• Work order: Look for "substituting" in each line of the records, and copy the lines that have it.

• Records provided:
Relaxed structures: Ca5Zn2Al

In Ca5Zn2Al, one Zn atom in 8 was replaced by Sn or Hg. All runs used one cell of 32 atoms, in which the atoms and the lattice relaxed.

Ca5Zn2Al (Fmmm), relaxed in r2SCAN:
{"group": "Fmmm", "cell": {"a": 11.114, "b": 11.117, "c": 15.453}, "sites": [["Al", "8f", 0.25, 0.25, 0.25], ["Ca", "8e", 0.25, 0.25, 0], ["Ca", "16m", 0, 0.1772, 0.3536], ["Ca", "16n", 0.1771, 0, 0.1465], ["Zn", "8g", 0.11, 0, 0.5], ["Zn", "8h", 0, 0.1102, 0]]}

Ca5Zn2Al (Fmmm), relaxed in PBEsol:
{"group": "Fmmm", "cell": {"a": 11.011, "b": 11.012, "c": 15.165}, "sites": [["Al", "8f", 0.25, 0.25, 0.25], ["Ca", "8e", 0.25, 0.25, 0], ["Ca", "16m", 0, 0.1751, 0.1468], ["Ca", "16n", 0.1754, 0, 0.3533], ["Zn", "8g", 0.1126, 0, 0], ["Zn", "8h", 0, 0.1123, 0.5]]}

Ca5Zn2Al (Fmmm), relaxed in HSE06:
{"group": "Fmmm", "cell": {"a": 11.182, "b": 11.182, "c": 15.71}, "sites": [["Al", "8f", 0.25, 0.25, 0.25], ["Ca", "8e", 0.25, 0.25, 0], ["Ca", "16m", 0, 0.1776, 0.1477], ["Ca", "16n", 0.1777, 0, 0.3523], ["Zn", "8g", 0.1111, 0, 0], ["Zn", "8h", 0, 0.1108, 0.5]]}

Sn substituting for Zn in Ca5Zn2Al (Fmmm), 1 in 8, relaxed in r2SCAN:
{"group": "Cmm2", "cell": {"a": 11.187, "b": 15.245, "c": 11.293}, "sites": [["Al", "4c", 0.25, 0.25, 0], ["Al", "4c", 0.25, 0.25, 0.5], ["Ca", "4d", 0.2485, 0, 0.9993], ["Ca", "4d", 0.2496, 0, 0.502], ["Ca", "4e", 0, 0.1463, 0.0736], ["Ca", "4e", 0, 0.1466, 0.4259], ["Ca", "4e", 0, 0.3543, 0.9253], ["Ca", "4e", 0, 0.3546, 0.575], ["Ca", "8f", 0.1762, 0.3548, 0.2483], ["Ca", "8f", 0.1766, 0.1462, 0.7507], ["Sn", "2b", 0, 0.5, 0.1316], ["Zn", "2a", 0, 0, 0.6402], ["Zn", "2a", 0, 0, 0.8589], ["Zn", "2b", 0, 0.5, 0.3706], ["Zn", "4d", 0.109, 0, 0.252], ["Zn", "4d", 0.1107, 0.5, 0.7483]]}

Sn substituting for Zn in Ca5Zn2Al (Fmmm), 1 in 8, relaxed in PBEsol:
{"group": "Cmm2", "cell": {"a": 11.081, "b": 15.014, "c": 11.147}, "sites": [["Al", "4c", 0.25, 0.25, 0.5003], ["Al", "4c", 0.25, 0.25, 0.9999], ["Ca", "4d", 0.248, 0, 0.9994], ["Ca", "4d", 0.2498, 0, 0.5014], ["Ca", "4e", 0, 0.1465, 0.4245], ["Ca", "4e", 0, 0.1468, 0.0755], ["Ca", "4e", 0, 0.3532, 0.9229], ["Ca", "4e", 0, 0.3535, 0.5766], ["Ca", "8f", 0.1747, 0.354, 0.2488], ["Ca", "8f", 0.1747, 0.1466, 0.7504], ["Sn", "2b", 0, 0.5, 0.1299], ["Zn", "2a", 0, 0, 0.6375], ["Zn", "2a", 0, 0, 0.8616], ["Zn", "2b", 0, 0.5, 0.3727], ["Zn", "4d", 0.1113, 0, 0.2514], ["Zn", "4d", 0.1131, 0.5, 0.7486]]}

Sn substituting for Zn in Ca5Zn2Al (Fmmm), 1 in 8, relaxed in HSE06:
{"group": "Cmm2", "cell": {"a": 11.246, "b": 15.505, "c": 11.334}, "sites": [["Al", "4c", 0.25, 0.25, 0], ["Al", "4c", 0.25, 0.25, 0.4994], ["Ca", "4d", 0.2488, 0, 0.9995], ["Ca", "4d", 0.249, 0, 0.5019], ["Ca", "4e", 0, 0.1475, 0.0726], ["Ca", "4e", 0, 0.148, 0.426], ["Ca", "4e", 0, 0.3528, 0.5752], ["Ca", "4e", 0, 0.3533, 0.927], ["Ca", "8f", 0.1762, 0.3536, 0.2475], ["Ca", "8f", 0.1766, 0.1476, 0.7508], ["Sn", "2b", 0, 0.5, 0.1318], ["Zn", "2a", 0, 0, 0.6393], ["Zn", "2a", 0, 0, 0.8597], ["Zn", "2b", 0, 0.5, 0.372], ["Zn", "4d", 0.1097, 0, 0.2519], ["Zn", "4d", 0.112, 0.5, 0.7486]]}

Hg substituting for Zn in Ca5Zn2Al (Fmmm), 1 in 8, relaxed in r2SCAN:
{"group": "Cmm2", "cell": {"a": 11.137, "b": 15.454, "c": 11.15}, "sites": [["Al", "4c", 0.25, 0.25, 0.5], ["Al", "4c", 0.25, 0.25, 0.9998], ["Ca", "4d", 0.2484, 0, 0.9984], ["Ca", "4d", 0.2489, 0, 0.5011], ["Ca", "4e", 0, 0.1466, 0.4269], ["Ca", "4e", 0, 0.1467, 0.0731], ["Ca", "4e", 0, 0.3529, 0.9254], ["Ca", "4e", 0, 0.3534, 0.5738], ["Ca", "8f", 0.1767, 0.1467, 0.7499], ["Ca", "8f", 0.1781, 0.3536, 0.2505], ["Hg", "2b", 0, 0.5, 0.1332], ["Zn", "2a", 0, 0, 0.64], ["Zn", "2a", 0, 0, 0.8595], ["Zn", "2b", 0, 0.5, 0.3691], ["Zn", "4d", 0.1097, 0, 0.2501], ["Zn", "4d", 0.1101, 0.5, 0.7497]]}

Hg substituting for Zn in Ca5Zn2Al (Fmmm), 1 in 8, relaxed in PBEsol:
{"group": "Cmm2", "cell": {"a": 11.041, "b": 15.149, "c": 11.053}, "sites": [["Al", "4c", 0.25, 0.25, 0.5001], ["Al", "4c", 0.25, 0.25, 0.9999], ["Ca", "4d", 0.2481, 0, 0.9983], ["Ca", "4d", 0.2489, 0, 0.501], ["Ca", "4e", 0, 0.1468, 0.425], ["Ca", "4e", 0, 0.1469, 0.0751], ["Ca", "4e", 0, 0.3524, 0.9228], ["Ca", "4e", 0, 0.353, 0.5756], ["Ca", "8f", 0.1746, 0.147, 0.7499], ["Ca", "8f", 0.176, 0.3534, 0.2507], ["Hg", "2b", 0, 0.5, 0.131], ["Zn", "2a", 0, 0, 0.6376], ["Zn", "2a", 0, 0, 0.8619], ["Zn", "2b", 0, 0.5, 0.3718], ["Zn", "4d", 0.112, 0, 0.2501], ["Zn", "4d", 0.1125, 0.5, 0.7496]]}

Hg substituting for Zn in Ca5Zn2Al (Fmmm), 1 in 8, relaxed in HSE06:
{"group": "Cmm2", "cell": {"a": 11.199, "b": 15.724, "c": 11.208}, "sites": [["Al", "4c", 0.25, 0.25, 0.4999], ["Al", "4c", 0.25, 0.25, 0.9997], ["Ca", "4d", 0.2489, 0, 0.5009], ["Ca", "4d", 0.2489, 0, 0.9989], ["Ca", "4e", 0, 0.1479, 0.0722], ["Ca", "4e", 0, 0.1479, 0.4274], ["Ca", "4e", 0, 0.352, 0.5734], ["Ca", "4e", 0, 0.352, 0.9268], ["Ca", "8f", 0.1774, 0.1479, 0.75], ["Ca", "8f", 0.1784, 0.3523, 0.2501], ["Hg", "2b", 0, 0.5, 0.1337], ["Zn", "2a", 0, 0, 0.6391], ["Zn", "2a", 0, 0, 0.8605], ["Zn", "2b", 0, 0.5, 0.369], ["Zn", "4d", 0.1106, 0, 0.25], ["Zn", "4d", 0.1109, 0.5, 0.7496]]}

==

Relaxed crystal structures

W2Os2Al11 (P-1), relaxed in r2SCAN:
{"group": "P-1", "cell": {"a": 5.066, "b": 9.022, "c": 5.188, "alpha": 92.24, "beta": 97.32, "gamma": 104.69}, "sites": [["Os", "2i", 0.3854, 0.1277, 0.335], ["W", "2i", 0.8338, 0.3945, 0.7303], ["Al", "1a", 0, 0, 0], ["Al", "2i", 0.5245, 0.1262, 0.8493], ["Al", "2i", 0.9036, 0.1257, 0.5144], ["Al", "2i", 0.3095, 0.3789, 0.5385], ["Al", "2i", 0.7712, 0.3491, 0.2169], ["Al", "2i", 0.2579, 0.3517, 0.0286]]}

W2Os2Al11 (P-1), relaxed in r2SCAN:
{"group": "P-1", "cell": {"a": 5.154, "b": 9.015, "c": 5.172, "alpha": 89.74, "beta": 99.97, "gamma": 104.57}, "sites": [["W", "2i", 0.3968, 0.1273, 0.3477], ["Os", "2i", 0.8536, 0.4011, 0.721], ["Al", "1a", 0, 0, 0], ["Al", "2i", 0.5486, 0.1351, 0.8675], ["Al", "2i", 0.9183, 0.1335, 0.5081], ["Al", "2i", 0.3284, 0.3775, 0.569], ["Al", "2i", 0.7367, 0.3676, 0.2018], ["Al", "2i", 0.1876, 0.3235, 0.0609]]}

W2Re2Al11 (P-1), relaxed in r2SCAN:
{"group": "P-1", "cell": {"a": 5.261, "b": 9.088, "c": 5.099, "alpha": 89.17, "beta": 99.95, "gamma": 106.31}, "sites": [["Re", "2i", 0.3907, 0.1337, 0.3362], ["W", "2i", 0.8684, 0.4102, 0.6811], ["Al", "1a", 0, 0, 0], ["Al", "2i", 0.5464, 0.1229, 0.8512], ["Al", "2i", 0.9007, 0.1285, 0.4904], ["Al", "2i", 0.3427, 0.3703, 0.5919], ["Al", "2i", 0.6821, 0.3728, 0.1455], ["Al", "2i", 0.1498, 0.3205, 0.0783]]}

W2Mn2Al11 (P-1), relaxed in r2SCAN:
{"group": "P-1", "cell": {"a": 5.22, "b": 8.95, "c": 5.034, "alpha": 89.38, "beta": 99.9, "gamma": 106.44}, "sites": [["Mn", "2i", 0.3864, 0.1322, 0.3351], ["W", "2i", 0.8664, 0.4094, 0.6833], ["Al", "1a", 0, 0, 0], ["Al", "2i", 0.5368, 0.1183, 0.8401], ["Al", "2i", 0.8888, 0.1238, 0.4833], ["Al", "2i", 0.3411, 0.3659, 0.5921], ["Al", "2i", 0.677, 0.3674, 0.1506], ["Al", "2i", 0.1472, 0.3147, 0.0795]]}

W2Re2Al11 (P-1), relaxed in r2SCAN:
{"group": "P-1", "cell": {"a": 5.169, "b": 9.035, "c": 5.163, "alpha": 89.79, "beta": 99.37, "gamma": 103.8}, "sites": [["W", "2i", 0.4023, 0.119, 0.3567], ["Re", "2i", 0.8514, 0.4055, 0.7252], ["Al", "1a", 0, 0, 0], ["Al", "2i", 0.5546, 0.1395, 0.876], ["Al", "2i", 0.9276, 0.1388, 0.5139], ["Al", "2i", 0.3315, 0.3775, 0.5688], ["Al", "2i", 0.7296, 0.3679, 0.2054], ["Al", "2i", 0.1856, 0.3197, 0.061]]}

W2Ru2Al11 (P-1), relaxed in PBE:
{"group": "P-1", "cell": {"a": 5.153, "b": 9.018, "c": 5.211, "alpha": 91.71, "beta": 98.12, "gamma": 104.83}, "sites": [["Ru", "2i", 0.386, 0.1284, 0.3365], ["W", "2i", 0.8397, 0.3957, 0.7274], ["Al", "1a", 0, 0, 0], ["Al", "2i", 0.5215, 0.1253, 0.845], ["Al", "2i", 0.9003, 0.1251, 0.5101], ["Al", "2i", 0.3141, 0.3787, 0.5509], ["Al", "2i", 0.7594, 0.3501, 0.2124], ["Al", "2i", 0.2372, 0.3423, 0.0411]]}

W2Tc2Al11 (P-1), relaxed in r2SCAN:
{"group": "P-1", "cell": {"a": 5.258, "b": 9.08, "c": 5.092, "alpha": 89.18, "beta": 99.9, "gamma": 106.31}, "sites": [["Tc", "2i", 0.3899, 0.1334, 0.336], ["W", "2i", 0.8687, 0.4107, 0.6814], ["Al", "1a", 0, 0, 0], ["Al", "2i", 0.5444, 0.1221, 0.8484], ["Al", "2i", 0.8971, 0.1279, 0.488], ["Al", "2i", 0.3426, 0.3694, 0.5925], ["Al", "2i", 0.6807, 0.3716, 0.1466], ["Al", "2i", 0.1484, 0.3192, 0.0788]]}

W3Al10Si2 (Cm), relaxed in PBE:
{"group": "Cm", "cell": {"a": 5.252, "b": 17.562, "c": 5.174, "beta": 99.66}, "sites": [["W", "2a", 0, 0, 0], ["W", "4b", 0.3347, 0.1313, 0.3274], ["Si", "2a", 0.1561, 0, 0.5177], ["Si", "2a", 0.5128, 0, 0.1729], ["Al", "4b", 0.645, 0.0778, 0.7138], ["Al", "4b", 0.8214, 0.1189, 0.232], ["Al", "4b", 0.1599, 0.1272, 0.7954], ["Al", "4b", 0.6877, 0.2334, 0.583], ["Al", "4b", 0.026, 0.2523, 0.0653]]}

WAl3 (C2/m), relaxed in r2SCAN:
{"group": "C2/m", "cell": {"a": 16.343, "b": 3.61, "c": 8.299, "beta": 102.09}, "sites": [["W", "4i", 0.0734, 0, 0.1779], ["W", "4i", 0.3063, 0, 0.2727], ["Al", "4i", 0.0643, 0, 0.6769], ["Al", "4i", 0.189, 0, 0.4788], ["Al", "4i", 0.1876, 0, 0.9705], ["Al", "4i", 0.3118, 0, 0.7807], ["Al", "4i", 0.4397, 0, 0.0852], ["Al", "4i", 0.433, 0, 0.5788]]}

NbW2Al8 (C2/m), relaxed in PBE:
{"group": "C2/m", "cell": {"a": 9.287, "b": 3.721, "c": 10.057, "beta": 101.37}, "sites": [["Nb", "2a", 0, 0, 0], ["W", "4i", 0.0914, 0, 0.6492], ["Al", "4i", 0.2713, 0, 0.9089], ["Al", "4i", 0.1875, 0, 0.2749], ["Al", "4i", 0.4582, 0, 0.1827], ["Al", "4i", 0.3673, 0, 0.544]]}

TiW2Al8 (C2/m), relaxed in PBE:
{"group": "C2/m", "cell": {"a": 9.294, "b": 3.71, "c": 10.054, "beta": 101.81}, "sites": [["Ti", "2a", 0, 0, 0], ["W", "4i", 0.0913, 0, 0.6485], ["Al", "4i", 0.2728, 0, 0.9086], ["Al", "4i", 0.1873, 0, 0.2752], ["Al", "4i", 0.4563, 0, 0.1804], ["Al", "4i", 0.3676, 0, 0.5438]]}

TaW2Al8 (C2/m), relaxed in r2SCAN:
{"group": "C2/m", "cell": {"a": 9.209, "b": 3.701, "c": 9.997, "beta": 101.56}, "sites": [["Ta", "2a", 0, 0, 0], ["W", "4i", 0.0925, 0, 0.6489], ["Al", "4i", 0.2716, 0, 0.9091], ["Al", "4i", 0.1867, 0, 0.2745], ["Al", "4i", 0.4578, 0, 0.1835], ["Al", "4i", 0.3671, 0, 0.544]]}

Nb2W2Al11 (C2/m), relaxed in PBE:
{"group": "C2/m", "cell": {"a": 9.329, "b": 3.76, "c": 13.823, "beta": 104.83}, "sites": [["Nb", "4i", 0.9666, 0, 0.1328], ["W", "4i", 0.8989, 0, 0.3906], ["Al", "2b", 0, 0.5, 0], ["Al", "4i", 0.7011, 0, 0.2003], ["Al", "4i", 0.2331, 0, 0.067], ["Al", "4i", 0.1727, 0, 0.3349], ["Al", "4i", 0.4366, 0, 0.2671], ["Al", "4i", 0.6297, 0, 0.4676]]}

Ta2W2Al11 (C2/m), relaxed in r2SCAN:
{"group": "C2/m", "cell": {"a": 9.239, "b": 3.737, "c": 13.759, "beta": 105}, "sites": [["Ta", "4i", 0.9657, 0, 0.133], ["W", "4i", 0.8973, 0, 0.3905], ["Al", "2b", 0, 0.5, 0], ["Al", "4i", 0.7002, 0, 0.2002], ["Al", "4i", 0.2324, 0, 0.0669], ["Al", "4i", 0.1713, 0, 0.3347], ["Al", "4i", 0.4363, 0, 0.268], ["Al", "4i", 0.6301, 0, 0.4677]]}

• Written response:
Sn substituting for Zn in Ca5Zn2Al (Fmmm), 1 in 8, relaxed in r2SCAN:
Sn substituting for Zn in Ca5Zn2Al (Fmmm), 1 in 8, relaxed in PBEsol:
Sn substituting for Zn in Ca5Zn2Al (Fmmm), 1 in 8, relaxed in HSE06:
Hg substituting for Zn in Ca5Zn2Al (Fmmm), 1 in 8, relaxed in r2SCAN:
Hg substituting for Zn in Ca5Zn2Al (Fmmm), 1 in 8, relaxed in PBEsol:
Hg substituting for Zn in Ca5Zn2Al (Fmmm), 1 in 8, relaxed in HSE06:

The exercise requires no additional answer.